The bottom line is that Russia is one of the UNSC’s P5 member states and should be doing its very best to protect global peace and security, peacefully resolve conflicts at the negotiation tables, and most certainly not embrace the opposites of these policies. This means that without the harsh punishment of the perpetrators of the crimes committed in Ukraine, any future Russian leader is likely to resort to the same strategy of Putinization and apply it against other peaceful nations in the future. They would simply assume that they can apply it with impunity, the same impunity that Putin enjoyed for the last 22 years (or more). The notion that “everything is permitted for Russia as far as international relations are concerned,” sounds too good to be true, yet it is the main geostrategic premise of the Putin Doctrine. For, empowered by the limitations of the current status quo, the future leaders of Russia would be likely to continue to inflict Russia’s neoimperialist policies on neighboring states in the future. Therefore, we need to be very careful and rational in our response to this problem.

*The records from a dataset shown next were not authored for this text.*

Calculated properties

1. Y2AuCu (Pmc21), on the lattice of La2AuCu: r2SCAN average DOS within approximately ±0.2 eV of the Fermi level 0.851 states/eV per atom
2. PO2 (P21/c): r²SCAN+D3(BJ) mass per unit volume 2.829 g/cc, ⟨d_NN⟩ 1.492 angstrom, a-axis length 6.029 angstrom, b-axis length 5.573 angstrom, c-axis length 4.701 angstrom, cell angle beta (conventional cell) 110.6 deg; vs lab value: PO2 (phase not stated): density 2.537 g/cm³ (single crystal, 295.8 K)
3. In4Ga2P5As (P3m1): r2SCAN volume per atom 24.3 A^3/atom
4. Zn3Ga2Se6 (R3): r2SCAN volume per atom 23.9 A^3/atom
5. NiSiP2 (R3m): PBEsol+DMFT maximum dynamically screened moment of a d shell in the paramagnetic state 0.074 Bohr magnetons, largest unscreened (instantaneous) d-shell local moment 1.016 Bohr magnetons, m*/m_band 1.203
6. BaCa3Rh6Cu2 (R3m): vdW-DF-cx calculated band gap 0.00 eV
7. Ga6PAs5 (C2): QSGW calculated E_g (direct) 1.881 eV
8. In3GaAl4SbAs7 (Pm), +2.4% biaxial strain in the (100) plane: HSE06 calculated band gap 0.73 eV
9. Ca2IrO4 (I4/mmm): PBEsol volume per atom 12.7 A^3/atom; vs lab value: Ca2IrO4 (P-62m): volume 11.70 Å³/atom (diffraction)
10. CO2 phase I, at 2 GPa: rVV10 volume per atom 12.4 A^3/atom; vs lab value: CO2 (Pa-3) at ambient pressure: volume 14.82 Å³/atom (150 K, diffraction)
11. ScRh4In3 (Pmmm), -1.5% uniaxial strain along [010]: MS-B86bl average DOS within approximately ±0.2 eV of the Fermi level 0.280 states/eV per atom
12. CsLaPbF6 (P321), P3 order with 40% unlike pairs: PET-MAD-S 1.6 (machine-learned potential) incompressibility 50 GPa
13. Pd5S5O3 (Cm), on the lattice of Ni5S5O3: HSE06 calculated band gap 0.00 eV
14. Al3Ga3N5As (P3m1): HSE06 average DOS within approximately ±0.4 eV of the Fermi level 0.083 states/eV per atom
15. Fe5WSi4 (P4/mmm): BLYP volume per atom 11.5 A^3/atom
16. HfIr5Al4 (P4/mmm): M06-SX calculated band gap 0.00 eV
17. KTaO3 (Pm-3m): BLYP Poisson's ratio from the Hill-averaged bulk and shear moduli 0.224, speed of sound (longitudinal, polycrystalline) 7.103 km s⁻¹, isotropic aggregate V_S 4.237 km s⁻¹, Θ_D (elastic) 588.5 K; vs lab value: Poisson's ratio 0.27, Debye temperature 594 K (cubic perovskite, from elastic constants)
18. Ba2FeCu3Ga10 (Cm), at 10 GPa: r2SCAN a-axis length 10.45 angstrom, b-axis length 6.903 angstrom, c-axis length 7.959 angstrom, mass per unit volume 7.610 g/cc, ⟨d_NN⟩ 2.451 angstrom, min. Cu–1NN distance 2.297 angstrom
19. Nb3Ru2Mo4 (P-3m1): PBEsol (remark: without LO-TO splitting) maximum zone-center phonon frequency (no LO-TO splitting) 242 1/cm
20. Ge3S5Te (P3m1): HSE06 average DOS within approximately ±0.2 eV of the Fermi level 0.183 states/eV per atom
21. CuSiF6 (P-31c): SevenNet-0 (machine-learned potential) heat of formation -2.45 eV/atom
22. Hf2ZrTiO8 (C2/m), +1.5% biaxial strain in the (001) plane: GW (G0W0 from HSE06) calculated band gap 4.60 eV
23. Ca4Au2O (P21/m): MACE-MPA-0 (machine-learned potential) heat of formation -1.30 eV/atom
24. KYbBr3 (Pm-3m), +1.5% biaxial strain in the (111) plane: ωB97X volume per atom 36.8 A^3/atom
25. C10H24As2O4 (C2/m): r²SCAN+D3(BJ) (remark: doubtful) CBM effective mass 1.61 m0
26. CaK2I4 (C2/m): WC (remark: doubtful) CBM effective mass 0.70 m0
27. PtZrSe3Te (Pm), +1.5% uniaxial strain along [001], other dimensions held: HSE06 (remark: doubtful) calculated band gap 0.31 eV
28. FePd2Ni5 (I4/mmm), at 6 GPa: PET-OMat-S (machine-learned potential) volume per atom 11.7 A^3/atom
29. beta-InSe, +1.2% shear strain between [1-100] and [11-20]: HSE06+D3 calculated E_g (direct) 1.270 eV, E_strain 0.334 meV atom⁻¹, shear stress τ 0.285 GPa; vs lab value: InSe (P63/mmc): band gap 1.34 eV (as the energy of the lowest free exciton, at 17 K, by optical absorption, on a single crystal)
30. C2GeSi (R3m): rev-vdW-DF2 volume per atom 12.1 A^3/atom
31. Ru2As3P (Pm), -2.4% biaxial strain in the (001) plane: HSE06 a-axis length 5.198 angstrom, b-axis length 2.867 angstrom, c-axis length 6.159 angstrom, mass per unit volume 8.285 g/cc, ⟨d_NN⟩ 2.356 angstrom, min. As–1NN distance 2.361 angstrom
32. CuAuBi2Te6 (Cm): HISS+SOC (remark: doubtful: the gap is so narrow that the bands may be crossed or inverted) calculated E_g (direct) 0.230 eV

If we wish to find a meaningful solution to the current situation it must be systemic, and it has to be implemented within the UN-based security system. That is why I encourage every decision-maker in this organization to consider adopting a Putin Lex that would clearly state that “UNSC permanent member states who actively engages in a military campaign against an independent country automatically loses their place at the UNSC table until an independent international tribunal clears them of the charge of the violation of the principle of state sovereignty (or for a minimum period of 25 years).” Under such circumstances, once Russia is relieved of its UNSC P5 seat, the Russian war machine could be stopped by all legal means necessary. This may sound like a political science fiction idea, but we can achieve this if we persuade Britain, the US, France, China, and the rest of the world to act together to reform the UNSC. Alternatively, we could always try to persuade future Russian leaders to stop acting like a disingenuous P5 member state.
The question remains as to whether the international community has the courage to reform the UN-based security system, so we can use the gathered evidence of obvious war crimes to bring responsible parties to justice, or if we embrace the same divisive politics as usual in endless deliberations that end when a UNSC permanent member state vetoes a perfectly drafted resolution that could bring us closer to some progress.
*This article is a short summary of the paper titled “The Putinization of the situation of women and children during the 2022 Russian invasion of Ukraine” published in In Statu Nascendi Vol. 5, No. 2 (2022) Journal of Political Philosophy and International Relations in December 2022.